For the word "within", state how many lines below contain it. Give no other text.

(Available data Opens)

First-principles data

HISS+SOC predicts that Cu3Ni3Sn2 (space group Fmmm, #69) (remark: doubtful: it relaxed to a cell whose proportions differ from the given one's by over 8%) has a theoretical E_gap of 0.00 eV.
MACE-MPA-0 (machine-learned potential) predicts that HfVAl2 (space group P4/mmm, #123) has a bulk modulus of 133 GPa.
r2SCAN meta-GGA predicts that Ba4Ag3AuAs2P2 (space group Imm2, #44) has an atomic volume of 26.9 Å³ per atom.
GGA-PBEsol predicts that IrCuZnAl (space group I-4m2, #119) has an E_f of -0.39 eV atom⁻¹.
r2SCAN meta-GGA predicts that GaIn3As4 (space group P-3m1, #164) has a lowest zone-centre optic mode frequency (negative when imaginary) of 37.37 cm^-1.
vdW-DF3-opt1 predicts that BaSrZr2O6 (space group I-42m, #121) has a Γ-point frequency of the computational cell's topmost phonon branch of 786.2 cm^-1.
r2SCAN meta-GGA predicts that Mg3Au2Ag3 (space group P-62m, #189) has a phonon-limited in-plane resistivity ρab at room temperature of 7.801 μΩ-cm, a ρc (phonon-limited, 300 K) of 7.124 μΩ-cm, an electron-phonon coupling constant λ of 0.283 and a conduction-electron mean free path at room temperature of 17.07 nm.
GGA-PBEsol predicts that CdBePH (space group P3m1, #156) has a bulk modulus of 68 GPa.
GGA-PBEsol gives Li3NbO4 (space group I4/mmm) (at 3 GPa) an atomic volume of 8.6 Å³ per atom. As measured, Li3NbO4 (C2/m) at ambient pressure has a volume of 9.39 Å³/atom (20 K, diffraction).
GGA-PBEsol gives Ag3TaTe4 (space group P-43m, #215) a theoretical minimum direct energy gap of 1.638 eV.
PBE0+SOC gives SrWS4 (space group I41/a) a theoretical minimum direct energy gap of 2.805 eV, a shear modulus (VRH average) of 10.30 GPa, a Young's modulus (Voigt–Reuss–Hill average) of 27.98 GPa, a C11 of 56.29 GPa, a C12 of 27.95 GPa and a C13 of 24.46 GPa.
r2SCAN meta-GGA predicts that Ag2Bi2O2SSe (space group P4mm, #99) has an electron effective mass of 0.23 m_e.
DFT-LDA predicts that W3Ge2Si4 (space group C222, #21) has a theoretical E_gap of 0.00 eV.
PET-MAD-S 1.6 (machine-learned potential) gives RaP2O6 (space group P-31m, #162) a bulk modulus of 130 GPa.
LDA (VWN) gives Zr2SSe2Te (space group P3m1, #156) a density of states within about 0.2 eV of the Fermi energy of 0.219 states/eV per atom.
optB88-vdW gives Cs2CaH2F2 (space group I4/mmm, #139) (at 4 GPa) (remark: without LO-TO splitting) a top zone-centre optical mode of 1121 cm^-1.
GGA-PBEsol predicts that Ti3Ta3C4N2 (space group P4mm) has a lowest zone-centre optic mode frequency (negative when imaginary) of 87.87 cm^-1.
GGA-PBEsol predicts that MgS2 (space group Pa-3, #205) (+2% biaxial strain in the (001) plane) (remark: without LO-TO splitting) has a top zone-centre optical mode of 483 cm^-1.
r2SCAN meta-GGA predicts that SbSO (space group I4/mmm) has an E_f of -0.71 eV atom⁻¹.
PET-OMAD-S (machine-learned potential) predicts that BePbS2 (space group C2/m) has an atomic volume of 20.5 Å³ per atom.
rSCAN gives KSrBi (space group F-43m, #216) an electron effective mass of 0.16 m_e.
rVV10 predicts that Al2ZrN2 (space group R-3m) (remark: without LO-TO splitting) has a top zone-centre optical mode of 515 cm^-1.
mBEEF gives TaW2ReP4 (space group P-6m2, #187) a density of states within about 0.2 eV of the Fermi energy of 0.452 states/eV per atom.
TM gives ScGa5N6 (space group P3m1) (on the lattice of ScAl5N6) a theoretical minimum direct energy gap of 2.468 eV.
r2SCAN+D3(BJ) gives CaMgBiCl (space group R-3m, #166) an electron effective mass of 0.35 m_e.
optB86b-vdW gives Sn5Si2C (space group P3m1, #156) (at 8 GPa) a density of states within about 0.2 eV of the Fermi energy of 0.287 states/eV per atom.
PET-OMAD-S (machine-learned potential) predicts that Ba2SrO3 (space group P-3m1, #164) has an atomic volume of 19.5 Å³ per atom.
HSEsol+SOC predicts that ilmenite-type CaSnO3 has a theoretical E_gap of 4.92 eV. In the lab, it shows a band gap of 4.4 eV (powder, optical absorption).
r2SCAN meta-GGA predicts that NaIrSe2 (space group P-3m1, #164) has an E_f of -0.76 eV atom⁻¹.
vdW-DF-cx predicts that SrAuAs (space group P-6m2, #187) (remark: doubtful: it includes the strain energy of another functional's geometry) has an E_f of -0.93 eV atom⁻¹.
HSE06 hybrid DFT predicts that Pb3GeO8 (space group P-4m2) (remark: doubtful) has a theoretical E_gap of 0.41 eV.
GGA-PBEsol gives Cd2HgS3 (space group Imm2, #44) a theoretical E_gap of 0.45 eV.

(Available data Closes)

▶ Task response:
3